Friday, March 8, 2019

Are New Risks More Risky?

Technology is in a constant state of flux and transformation, and this trend drives and accelerates the depth and pace of change even more.  Tools and solutions - even programming languages - seem to obsolesce before they are even fully understood, much less deployed and secured. 
This pace can be overwhelming to cybersecurity practitioners, and I think we sometimes cite risk as a defense mechanism against change.
Are new solutions riskier?  If so, is it because they actually carry more inherent risk, or because we don't understand how they work?   Is something that we haven't used before less secure than something we have worked with before?  This shock of the new may be behind our perception of the risk of embracing emerging tech.  Security folks don't like disruption, because disruption, like pure chaos, is hard to model, and much of our practice relies on modeling and predictability.  Cutting edge technology shifts the axis, forcing us to rethink our security formulas.
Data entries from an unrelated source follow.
First-principles data

1. Cd3S2Se4Zn3 (Cm): DFT-r2SCAN lattice constant a 15.22 Å, lattice constant b 4.098 Å, lattice constant c 9.800 Å, density 5.147 g/cm³, mean distance to the nearest neighbour 2.440 Å, β of the conventional cell 105.4 °
2. TaMo5 intermetallic (Cmmm), at a pressure of 15 GPa: EAM (force field) (remark: without LO-TO splitting) highest zone-center phonon frequency 295 cm⁻¹
3. 15R-CSi, biaxial ε∥ = -0.8%, (11-20) plane: Tersoff (force field) lowest optical phonon at the zone centre (negative if imaginary) 193.7 cm⁻¹
4. AuI2Li4N (Immm): DD-r²SCANH theoretical smallest direct gap 2.717 eV
5. Al2InNP2 (I-4m2): DFT (LDA) formation energy -0.55 eV per atom
6. HSeTeY (Pm): vdW-DF2 volume 29.8 Å³ per atom
7. Zr8LiPdAg2 (I4/mmm): DFT-PBEsol (remark: without LO-TO splitting) highest zone-center phonon frequency 411 cm⁻¹
8. thallium palladium mercury chloride Tl2PdHgCl6 (C2/m), shear strain of +3% between the [001] and [010] directions: DFT-r2SCAN static dielectric constant 11.2
9. Pb4SSe3 (R-3m): DFT-HSE06 theoretical band gap 0.78 eV
10. ordered MgSiP0.5Sb0.5As (C2), biaxial ε∥ = -3%, (001) plane: DFT-PBEsol energy relative to the unstrained cell 13.77 meV/atom, mean in-plane stress, positive in tension -3.080 GPa
11. ordered In0.5Al0.5As0.75Sb0.25 (R3m): HISS mean electron effective mass 0.09 electron masses
12. Hg3Mg3Se5Te (P3m1): HSE12s theoretical band gap 0.18 eV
Computed values

Crystal	Symmetry	Case	Method	Remark	Result
the reaction Al(C2H5)3(g) + Co(CO)3(NO)(g) → CoAl(s) + 3 C2H4(g) + 3 CO(g) + 3/2 H2(g) + NO(g)	-	-	RPBE//rev-vdW-DF2	this method missed its lab check, putting depositions too far uphill	electronic reaction energy 4.72 eV; reaction free energy with each gas at 1 bar (200 °C) 0.04 eV; reaction free energy with each gas at 1 bar (300 °C) -0.81 eV; reaction free energy with each gas at 1 bar (400 °C) -1.65 eV
Al(CH3CH(CH2)CH3)(Me-amd) adsorbed on Al/Sc-terminated Al3Sc(111)	-	Me-amd: N,N'-dimethylacetamidinate	rev-vdW-DF2	this method missed its lab check	formation energy (against Al(s), CH4(g), NH3(g) and H2(g)) 4.46 eV
diamond cubic silicon	-	gold at a substitutional site complexed with nitrogen at a substitutional site, charge -1, spin 1/2, about Cs symmetry, nucleus: Si with 3 Si at 2.31 to 2.34 Å and 1 Au at 2.36 Å, 2.36 Å from the atom with the most spin	hybrid DFT (HSE06)	rough, as it's sensitive to the k-mesh; the isotropic part lacks core polarization	principal ²⁹Si hyperfine value (smallest in size) 23.3 MHz; principal ²⁹Si hyperfine value (middle in size) 23.9 MHz; principal ²⁹Si hyperfine value (largest in size) 26.0 MHz
α-cristobalite SiO2(101) with 4.9 single silanols per nm²	-	band of the O-H stretch of weakly hydrogen-bonded OH bonded to Si (the lower in wavenumber of 2 such; one mode per cell) at the reacting site before the step O-HfCl3* + NH3 → O-HfCl2(NH2)* + HCl (earlier: HfCl4 binds at O-H and loses Cl as HCl), 1.6 nm² cell	r2SCAN+rVV10	such values missed their lab check in r2SCAN+rVV10; rough for a hydrogen-bonded group	anharmonic wavenumber (Morse estimate) 3417 cm-1
silver	Fm-3m, #225	La substituting for Ag at the unstable stacking fault for 1/6[11-2] slip on (111)	DFT (r2SCAN)	-	Bader charge of La (on the site nearest the fault plane) 1.45 e; distance from La to its nearest atom (on the site nearest the fault plane) 2.998 Å; Bader charge of La (far from the fault) 1.44 e; distance from La to its nearest atom (far from the fault) 3.017 Å; relaxation volume (far from the fault) 19.3 Å³
gas-phase reaction CH3C(O)OH + cyclo[CH2SiH2CH2SiH2] → CH3SiH2CH2SiH2OC(CH3)O	-	second reactant: a molecular model of a carbosilane ring of two Si; surface modeled: a low-k organosilicate	ωB97M-V//ωB97X-D3(BJ)	-	Eckart tunneling factor at the highest transition state (100 °C) 2.9; Eckart tunneling factor at the highest transition state (200 °C) 1.9; Eckart tunneling factor at the highest transition state (300 °C) 1.5; Eckart tunneling factor at the highest transition state (400 °C) 1.3
hcp Ru (20-21)[1-210] symmetrical tilt grain boundary containing Co	-	on Ru sites, solute coverage 4.18 atoms/nm²	DFT (r2SCAN)	the functionals differ on the solute's moment	magnetic moment of the Co solute 1.65 μB
bare wurtzite ZnO(10-10)	-	ordered monolayer of the thiol C12H26S (R-SH → RS* + H*, R = dodecyl, H* on a surface anion), 4.47 × 10¹⁴ molecules/cm², 3 per cell	rev-vdW-DF2	this kind of calculation missed its lab check; such tilts were far too large	mean tilt of the tails from the surface normal 39.3 degrees
atomic O on the Al-terminated Al3Ta(110) surface	-	the most weakly bound atom of an adsorbed layer of 4.3 O atoms/nm² (3 per cell), with the others left on the surface, most stable site	rev-vdW-DF2	-	vibrational frequency of O in the fixed host (lowest of three modes) 373 cm⁻¹; vibrational frequency of O in the fixed host (middle of three modes) 510 cm⁻¹; vibrational frequency of O in the fixed host (highest of three modes) 568 cm⁻¹
interstitial O in the subsurface of Co/Si-terminated CoSi(100)	-	1.3 O atoms/nm², lowest-energy site within 2.15 Å below the surface	rev-vdW-DF2	-	vibrational frequency of O in the fixed host (lowest of three modes) 483 cm⁻¹; vibrational frequency of O in the fixed host (middle of three modes) 531 cm⁻¹; vibrational frequency of O in the fixed host (highest of three modes) 555 cm⁻¹
rutile TiO2 with 1 La for Ti and 1 V for Ti in 8 formula units	-	lowest arrangement found, stress-free, space group P1, the ideal rutile cell's axes a ≤ b	DFT (PBEsol)	not checked against measurements; the rutile cell is partly reconstructed; the cell is polar, so this may be a frozen ferroelectric's response; undoped rutile TiO2 comes out much too soft; includes local shifts around the defects	ionic polarization from formal charges 17.6 μC/cm²
cyclic surface species cyclo[C(CH2CH3)(SiH3)CHCHCHCH] on the mixed cobalt/silicon-terminated CoSi2(110) face	-	-	r2SCAN+rVV10//rev-vdW-DF2	the same calculation in rev-vdW-DF2 missed its lab check	adsorption energy (negative if bound) -1.94 eV; formation energy (against CH4(g), SiH4(g) and H2(g)) 6.22 eV
metal-ferroelectric-metal stack of (001)-oriented P4mm PbTiO3 and Pt(001) electrodes at zero bias	-	17 cation planes thick, ending in TiO2, at -1% biaxial strain, fcc Pt strained to fit the film, abrupt single-domain model, planes counted from the interface that the polarization points away from	r2SCAN+rVV10	not checked against measurements	mean cation Bader charge in cation plane 13 2.28 e; mean cation Bader charge in cation plane 14 1.43 e; mean cation Bader charge in cation plane 15 2.28 e; mean cation Bader charge in cation plane 16 1.44 e; mean cation Bader charge in cation plane 17 2.12 e
clean cobalt (0001) surface	-	ordered monolayer of the phosphonic acid C8H19O3P (R-PO(OH)2 → RPO3* + H2, R = octyl), 3.17 × 10¹⁴ molecules/cm², 1 per cell	r2SCAN+rVV10 on rev-vdW-DF2 geometries	not checked against measurements	reaction energy per molecule (from the uncoated surface and the gas, negative if favourable) -1.84 eV; work function of the uncoated surface 5.14 eV
thermal ALD of TaSi2 on Si-terminated TaSi2(10-12) from Ta((CH3)3CN)(N(CH3)2)3, then Si2H6	-	doses: 10 Pa for 2 s then 100 Pa for 10 s, with 5 s purges	a mean-field microkinetic model on optB88-vdW//rev-vdW-DF2 (worse than guessing on published processes)	this model missed its lab check; growth from the precursor alone may be false; the model has no sink for the precursor's carbon, so any that stays limits growth; saturation is unsure, as dense layers rebuild the surface; no growth of TaSi2, with solid SiC favoured; that may be false, as this functional puts deposition too far uphill	net Si growth per cycle (100 °C) 0.00 atoms/nm²; net Ta growth per cycle (100 °C) 0.00 atoms/nm²; net Si growth per cycle (200 °C) 0.00 atoms/nm²; net Ta growth per cycle (200 °C) 0.00 atoms/nm²
PF/IrSi(011), Si-terminated, axes b < a < c	-	-	rev-vdW-DF2	-	shortest bond from adsorbate P to surface Ir 2.35 Å; shortest bond from adsorbate P to surface Si 2.43 Å; F-P bond length within the adsorbate 1.62 Å
a free-standing (111) film of 8 cation layers cut from polar orthorhombic (Pca21) HfO2	-	polar axis c, with 1 × (OH⁻ added on the positive face and H⁺ added on the negative face) per 45 Å² cell	r2SCAN+rVV10	not checked against measurements	mean bond length of OH bound to 2 cations (at the polarization's positive face) 2.25 Å; mean Bader charge of OH bound to 2 cations (at the polarization's positive face) -0.69 e
clean amorphous InGaZnO4	-	surface Zn atom (bonded to 4 O; 1.8 Å below the adsorbate-free surface's top heavy atom) beside reacted GaEt3 (split into C4H10Ga (on O) and C2H5 (on Ga)), θ = 0.86 nm⁻²	r2SCAN ΔSCF on r2SCAN+rVV10 geometries	its lab check passed, but had no case like this; one small patch, and a learned potential made the glass; its calibration, in a metal, may not carry over; other products may be lower	core-level Zn 2p3/2 binding energy (from the vacuum level of the adsorbate-free surface, calibrated to one measured line) 1027.51 eV
bare W(110)	-	reaction [C8H20NSi]* + Hf(NMe2)4 → NMe2* + [C8H20NSi]Hf(NMe2)3* (Hf(NMe2)4 = tetrakis(dimethylamido)hafnium) at a full inhibitor layer of butyl(dimethylamino)dimethylsilane (bound by SiMe2(nBu)(NMe2) → SiC8H20N* + ½ H2; 2.0 per nm²), less one molecule per cell,, 1.48 nm² cell, gas at 10 Pa	transition-state theory on rev-vdW-DF2//r2SCAN+rVV10	not checked against measurements; an unconfirmed saddle; with estimated vibrations	log10 of the rate constant of the reaction from the adsorbed state in s⁻¹ (250 °C) -11.1
amorphous phase of In-Ga-Zn-O with 1:3:6 cation stoichiometry	-	O atom (bonded to 1 In, 1 Ga and 1 Zn; 3.67 Å from the defect) at interstitial H (charge -1; as a hydroxyl; nearest metals Ga at 2.3 Å, Zn at 2.4 Å, Zn at 2.5 Å, Zn at 2.6 Å and Zn at 2.6 Å)	DFT (r2SCAN)	not checked against measurements; a learned potential made the glass; metals trap two of the electrons, and in HSE06 such forms are almost never as stable as charge +1; includes a lasting rearrangement of the glass; without the cell's charged background, about 0.2 eV higher per unit of positive charge; with the core hole its sign may differ	initial-state O 1s binding-energy shift (relative to its element's mean in the defect-free film) -0.29 eV; initial-state O 1s binding-energy shift (relative to the same atom without the defect) -0.38 eV
the gas-phase reaction BH2(NEt2) → BH + HNEt2	-	-	transition-state theory on CCSD(T)//PBE0-D3(BJ)	not checked against measurements; the saddle lies below the separated products	log10 of the high-pressure rate constant in s⁻¹ (200 °C) -35.8; log10 of the high-pressure rate constant in s⁻¹ (300 °C) -26.4; log10 of the high-pressure rate constant in s⁻¹ (400 °C) -20.4
single hydrogen atom at an oxygen vacancy site in amorphous In-Ga-Zn oxide, cation ratio In:Ga:Zn = 3:1:1	-	charge: +1, H–Ga bond: 1.58 Å, nearest O to H: 2.61 Å	DFT (r2SCAN)	a learned potential made the glass; this method's wavenumbers just missed their lab check	highest harmonic wavenumber of H 1769 cm-1; Bader charge of H -0.41 e
loss of one H atom from adsorbed C2H4 to the Ir(211) surface, leaving CH2CH* and H*	-	-	r2SCAN+rVV10//rev-vdW-DF2	not checked against measurements	reaction energy (each species adsorbed separately) -0.50 eV
I atom transfer from adsorbed CH3I to the Al-terminated Al3Ti(110) surface, leaving CH3*	-	-	optB88-vdW//rev-vdW-DF2	not checked against measurements	reaction energy (each species adsorbed separately) -1.34 eV
orthorhombic molybdenum nickel boride	-	crystal structure from r²SCAN, cell edges a, b, c in order of increasing length	r2SCAN + spin-orbit coupling	-	ballistic conductance per area (across the (111) plane) 0.420 ×10¹⁵ S/m²
single gas-phase pair of neutral O and Ni atoms	-	ΔE = E_pair − ΣE_atom, lowest electronic state identified	scalar-relativistic CCSD(T)	not checked against measurements	interaction energy (0.125 Å apart) 10765.4 eV; interaction energy (0.15 Å apart) 7771.8 eV; interaction energy (0.2 Å apart) 4397.7 eV; interaction energy (0.25 Å apart) 2722.0 eV; interaction energy (0.3 Å apart) 1812.2 eV; interaction energy (0.35 Å apart) 1264.6 eV
substitutionally doped 2H-WS2 (P63/mmc, Nb on W, site fraction 12.5%, N_Nb = 2.3×10²¹ cm⁻³)	-	non-SOC calculation, bulk layered phase, ordered array of charge-neutral dopants, undoped lattice constants from r2SCAN+rVV10	TASK on r2SCAN+rVV10 geometries	not checked against measurements	number of free holes per dopant 1
single gas-phase pair of neutral Cr and Ag atoms	-	lowest-energy electronic state found	scalar-relativistic r2SCAN	-	energy of the next electron configuration found above the lowest (0.9 Å apart) 0.37 eV; energy of the next electron configuration found above the lowest (1 Å apart) 0.36 eV; energy of the next electron configuration found above the lowest (1.1 Å apart) 0.28 eV; energy of the next electron configuration found above the lowest (1.2 Å apart) 0.01 eV; energy of the next electron configuration found above the lowest (1.3 Å apart) 0.22 eV; energy of the next electron configuration found above the lowest (1.4 Å apart) 0.80 eV
lone Ru atom on a substrate-free pristine 1T-PtSe2 single layer	-	-	RPBE on r2SCAN+rVV10 geometries	the same calculation in r2SCAN+rVV10 missed its lab check; may not be converged	binding energy (at its deepest site, against the free atom, positive if bound) 3.57 eV; energy relative to the free atom (at the transition state for passing through) -2.17 eV
SiHF3–TiSi2(131) adsorption system (Strukturbericht C54 substrate, Si/Ti termination, Miller indices in the a < b < c setting)	-	-	rev-vdW-DF2	this method missed its lab check on binding energies; some starts fell apart, so it may be short-lived	harmonic free energy of adsorption at 10 Pa (200 °C) -0.05 eV; harmonic free energy of adsorption at 10 Pa (300 °C) 0.20 eV; harmonic free energy of adsorption at 10 Pa (400 °C) 0.45 eV
zircon-type hafnium silicate	-	silicon-on-hafnium antisite defect, charge +1, spin 1/2, about C1 symmetry, nucleus: Si with 4 O at 1.57 to 1.67 Å, 1.67 Å from the atom with the most spin	DD-PBE0 on HSE06 geometries	a lower, rearranged state exists; the isotropic part lacks core polarization	isotropic ²⁹Si hyperfine coupling a 28.8 MHz; axial ²⁹Si hyperfine coupling b (A∥ = a + 2b) -0.89 MHz
reaction SiCl2OC(CH3)(CHC(CH3)(O))* → acac* + SiCl2* on Ni/Si-terminated NiSi(010) (axes b < a < c)	-	acac: acetylacetonate	optB88-vdW//rev-vdW-DF2	the same calculation in rev-vdW-DF2 missed its lab check; the barrier may be too low, as DFT didn't follow the whole path	activation barrier from the adsorbed reactant 0.30 eV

Simulation summary

Q: What does PBE give for Ti2TaNbMo4 in P2/m ((1+1) SL)?
A: The average nearest-neighbor distance around Nb (CN = 14) is 2.959 Å and the average nearest-neighbor distance around Ta (CN = 14) is 2.958 Å.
Calculated properties

| Formula | Symmetry | Functional | Magnetic moment per atom [Bohr magnetons per atom] |
|---|---|---|---|
| CuMgF$_5$ | P2$_1$/c, no. 14 | DFT (r2SCAN) | 0.00 |
| NaEuCr$_2$O$_8$ | I-4m2, no. 119 | DFT (r2SCAN) | 0.00 |
| SrMnP | P4/nmm | r2SCAN+rVV10 | 0.00 |
| Ce$_2$PdGa$_{10}$ | I4/mmm, no. 139 | DFT (r2SCAN) | 0.00 |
Simulation summary

- monoclinic ZrO<sub>2</sub>, space group P21/c, film constrained in plane to the (101) net of the polar phase, biaxially strained by -1%, in its own energetically favored orientation: GGA-PBEsol (remark: not checked against measurements; the monoclinic phase is strongly distorted) ε<sub>r</sub>^S (static, mean) 33.7, static permittivity normal to the film (at fixed strain, with its long axis at about 45° to the film's normal, its twofold axis in the film's plane and the normal within its acute angle) 29.1, average high-frequency dielectric constant ε<sub>∞</sub> 5.30, minimum principal static dielectric constant (clamped, constant strain) 18.3, intermediate principal static κ at fixed strain 28.2, largest principal static dielectric constant at fixed strain 54.6
- interstitial Al atom in porous organosilicate glass (SiCOH) with two methyls per three Si atoms, +1 charge state, average over supercells: r²SCAN (remark: not checked against measurements; the glass is a bond-switching model) migration energy barrier to a distance of 10 Å, referenced to the lowest site 3.64 eV
- wurtzite AlN, Li–C defect pair (Li<sub>Al</sub>–C<sub>N</sub>), charge-state-specific ground-state geometry: HSE06 (remark: not checked against measurements) lowest eigenvalue of the elastic dipole tensor in charge state -1, with the Fermi level at the VBM (positive for lattice expansion) -4.0 eV, elastic dipole tensor, middle principal component, q = -1, E<sub>F</sub> at VBM, positive if the defect expands the lattice 16.1 eV, largest principal value of the elastic dipole tensor in charge state -1 with the Fermi level at the VBM (positive for lattice expansion) 16.1 eV
- Ru(0001) (clean surface), reaction [CH3S]* + Hf(NMe2)4 → NMe2* + [CH3S]Hf(NMe2)3 (Hf(NMe2)4 = tetrakis(dimethylamido)hafnium) at a full inhibitor layer of methanethiol (bound by MeSH → CH3S* + ½ H2; 6.3 per nm²), 1.57 nm² surface unit cell, gas-phase pressure of 10 Pa: transition-state theory on r2SCAN+rVV10 (remark: not checked against measurements; with estimated vibrations) log10 of the net turnover frequency in s⁻¹ at 150 °C, neglecting competing reactions -23.0, log10 of the net turnover frequency in s⁻¹ at 250 °C, neglecting competing reactions -19.8, log10 of the net turnover frequency in s⁻¹ at 350 °C, neglecting competing reactions -17.7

Crystal & Symmetry & Case & expt. & Method & Remark & Magnetic moment [μB/atom] \\
\hline
YbFe2Ge2 & I4/mmm, tetragonal & antiferromagnetic order between adjacent (001) planes & - & BLYP & 4f moments left out & 0.00 \\
Fe5Al3 & Im-3m & -1% biaxial strain in the (001) plane & - & LDA & - & 0.51 \\
CaCoSb2 & P4/nmm, tetragonal & - & - & PBEsol & - & 0.14 \\
Fe2PtCu2Ni2 & C2/m, monoclinic & - & - & r2SCAN & - & 1.10 \\
NaAgBaCoV2O8 & P3m1, trigonal & - & - & revTPSS & - & 0.21 \\
MnGe3S4 & Pmmm, orthorhombic & - & - & PBEsol & not the ground state & 0.62 \\
Cr2Fe5Pd3 & P2/m, monoclinic & +3.38% [001]/[010] shear strain & - & r2SCAN & doubtful: the cells may be in different spin or electronic states, so their differences needn't come from the stated change & 2.08 \\
Ta3VMn4Co8 & Pm-3m & - & - & optB86b-vdW & - & 1.45 \\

Some of this discomfort is understandable, but consider that not too long ago, it was considered unthinkable that anyone would use her credit card to buy something on the Internet - too risky.  Amazon, ebay, and PayPal embraced that risk - and made billions of dollars - precisely because everyone else was afraid to jump into a risky business.  It was madness to put sensitive data on a LAN, because it couldn't be secured.  Now, a lot of our data is moving to the cloud on the open web.  Is it riskier?
I think the risks are just different, but the biggest risk is standing still.  Would it have been risky for Sears or K-Mart to move their businesses online? You bet it would have been!  But it turns out doing nothing was even more risky.  Instead of losing some data, they lost everything.
Technology is advancing - and disrupting - at an ever-accelerating pace.  Jump on the train, or risk getting left at the station.